Frequently Asked Questions

No. The 3GP container format does not support subtitle or caption tracks, so any closed-caption or DVB subtitle data embedded in your WTV file will be stripped during conversion. If preserving subtitles is important, consider converting to MP4 or MKV instead, both of which support subtitle tracks.
Only the first (default) audio track will be carried into the 3GP output. The 3GP container does not support multiple audio tracks, so secondary language tracks or descriptive audio tracks embedded by the broadcaster will be discarded. If you need a specific non-default track, you would need to modify the FFmpeg command to explicitly select it with the -map flag before running the conversion.
64k AAC is the 3GP format's conventional default because the container was designed for 3G mobile networks where bandwidth is severely limited. For speech-heavy content like news broadcasts or talk shows recorded from TV, 64k AAC is generally intelligible.
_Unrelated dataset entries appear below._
Computed values

ZrTaVIr3Sn2Bi (space group Cm, monoclinic)
functional: HSE06
bulk modulus in HSE06: 176 GPa
shear modulus in HSE06: 71 GPa
Young's modulus in HSE06: 188 GPa

Pd2AuAl (space group P4/mbm, tetragonal)
functional: r2SCAN
shear modulus: 66 GPa
Young's modulus: 174 GPa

For music-heavy content such as concerts or dramas with complex soundtracks, you may notice audible compression artifacts. You can raise the bitrate to 96k or 128k in the tool's settings or by changing the -b:a value in the FFmpeg command.
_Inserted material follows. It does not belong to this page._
Simulation summary

GaNbZr [#139], +2% uniaxial strain along [110]; DFT-PBEsol; D(E) averaged from about 0.2 eV below to about 0.2 eV above E_F 0.827 states/eV per atom; strain energy per atom 5.467 meV atom⁻¹; uniaxial normal stress (compression negative) 4.949 GPa
Hf2AlLiO6 [#25]; DFT-PBEsol; average electron effective mass 0.49 m0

Significantly smaller. WTV files from Windows Media Center can be several gigabytes for an hour of HD content. The 3GP output will be much smaller due to the constrained audio bitrate (64k vs. the original's 192k+ AC-3 or AAC) and because libx264 at CRF 23 is efficient for the resolutions typical of broadcast recordings. Expect the 3GP file to be roughly one-quarter to one-half the size of the WTV source, depending on the original broadcast resolution and bitrate.
Video quality is controlled by the -crf flag. The default value of 23 is a balanced middle ground — lower values (e.g., 18) produce higher quality at larger file sizes, while higher values (e.g., 28) produce smaller files with more visible compression. For a recorded TV broadcast being downconverted to a mobile format, values between 23 and 28 are usually sufficient. Edit the command directly, changing -crf 23 to your preferred value before running it locally with FFmpeg.
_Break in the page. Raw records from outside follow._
Computed values

Task: estimate the HSE06 result for La2ScAlO6 [R-3].
Answer: calculated smallest direct gap 6.192 eV

Task: estimate the PBE result for orthorhombic Hf1 O6 Pb2 Ti1 [Amm2, orthorhombic] (remark: without LO-TO splitting).
Answer: highest optical phonon frequency at Γ 772 cm-1

Q: What does WC give for cubic cadmium gallium sulfide [Fd-3m, cubic] ([001] axis strained uniaxially by +2.4%)?
A: The calculated VBM–CBM gap is 1.2 eV.
Experiment gives unstrained CdGa2S4 (I-4) a band gap of 3.44 eV (298 K, direct; nature of gap disputed, absorption).

Task: estimate the PBE+D3 result for CsAu [Pm-3m].
Answer: calculated smallest direct gap 1.497 eV

Task: estimate the PET-MAD-S 1.6 (machine-learned potential) result for monoclinic S1 Se8 Te1 Zn10 [Cm, monoclinic].
Answer: volume 23 A^3/atom

Task: estimate the PBE result for monoclinic Al1 As2 Ga4 In1 P4 [Cm, monoclinic] (under biaxial strain of -2% in the (100) plane).
Answer: calculated VBM–CBM gap 1.3 eV

Task: estimate the PBEsol result for hexagonal Ca1 Li1 P1 [P-62m, hexagonal] (under biaxial strain of +1% in the (0001) plane) (remark: doubtful).
Answer: average ε∞ 8.469 and static refractive index n(0) averaged over directions 2.910

Task: estimate the PBEsol result for hexagonal P1 Sb1 Sc1 Ta1 [P-6m2, hexagonal] ([0001] axis strained uniaxially by +1.2%).
Answer: average Poisson strain -0.479 %

Task: estimate the PBE result for monoclinic Hf1 N2 Ti2 Zr1 [P2_1, monoclinic] (under biaxial strain of -1.2% in the (010) plane).
Answer: maximum first-shell bond length around hafnium 2.227 Å and out-of-plane strain normal to (010) 1.594 %

Q: What does LDA give for tetragonal Mg3 O4 Zn1 [P4/mmm, tetragonal] ([001] axis strained uniaxially by -3%)?
A: The a-axis lattice constant is 2.983 Å, the lattice parameter c is 8.100 Å, the mass density is 4.662 g/cm^3, the mean nearest-neighbour (NN) spacing is 2.018 Å, the distance from magnesium to the closest atom in its first coordination shell is 2.008 Å and the maximum first-shell bond length around magnesium is 2.109 Å.

Task: estimate the PBEsol result for Cr4NbN5 [Immm] (on the lattice of Ti4NbN5).
Answer: mean nearest-neighbour (NN) spacing 2.070 Å and mean bond length between the Cr site and its 6 nearest neighbours 2.110 Å

Q: What does GLLB-SC give for hexagonal GST147 (under biaxial strain of -2.4% in the (0001) plane)?
A: The calculated smallest direct gap is 0.510 eV.

Q: What does PBEsol give for rhombohedral Mg1 O5 Zn4 [R-3m, rhombohedral] (under biaxial strain of -0.5% in the (0001) plane)?
A: The calculated smallest direct gap is 1.340 eV.
In the lab, Zn0.8Mg0.2O (alloy, Fm-3m) shows a smallest direct gap of 4.73 eV (film, abstract says band gap).

Task: estimate the PBEsol result for AgO [P42/mmc] (+1.6% biaxial strain in the (001) plane).
Answer: out-of-plane strain normal to (001) -1.630 %

Q: What does r²SCAN give for tetragonal Mg1 O2 Sn1 [P4mm, tetragonal] (remark: doubtful: it includes the strain energy of another functional's geometry)?
A: The formation energy is -1.9 eV per atom.

Q: What does PBEsol give for orthorhombic Al1 Ga1 N1 P1 [Pmm2, orthorhombic] (under biaxial strain of -2% in the (001) plane)?
A: The maximum first-shell bond length around gallium is 2.262 Å and the out-of-plane strain normal to (001) is 2.267 %.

Yes, but you'll need to run the command locally on your desktop rather than in the browser tool, since the browser processes one file at a time. On Windows, you can use a simple batch script looping over WTV files: for %f in (*.wtv) do ffmpeg -i "%f" -c:v libx264 -c:a aac -crf 23 -b:a 64k -movflags +faststart "%~nf.3gp". On Linux or macOS, use a for loop in bash. The browser tool's displayed command gives you the exact parameters to replicate consistently across a whole folder of recordings.

Technical Notes

WTV is a container format exclusive to Windows Vista and Windows 7 Media Center, and support for it in FFmpeg relies on its wtv demuxer, which handles the proprietary DVR-MS-adjacent structure including broadcast metadata such as channel name, air time, and program description. None of this DVR metadata is carried into the 3GP output because the 3GP container has no equivalent metadata fields for broadcast attribution. The libx264 encoder used here must produce H.264 output conforming to a Baseline or Main profile for maximum 3GP device compatibility — FFmpeg's default profile for libx264 targeting 3GP is generally appropriate, but very old 3G handsets may require an explicit -profile:v baseline flag added to the command. The -movflags +faststart flag is essential for any 3GP file intended for streaming or progressive download, as it moves the moov atom to the file head via a two-pass write. Note that if your WTV source was recorded from an MPEG-2 broadcast (common in DVB or ATSC recordings through Media Center), the video must be fully transcoded from MPEG-2 to H.264 — this is more CPU-intensive than a codec-copy operation and will take longer for hour-long recordings. The browser-based tool handles files up to 1GB; for full-length HD WTV recordings that often exceed this, the displayed FFmpeg command is provided so you can run the identical conversion locally without any file size limitation.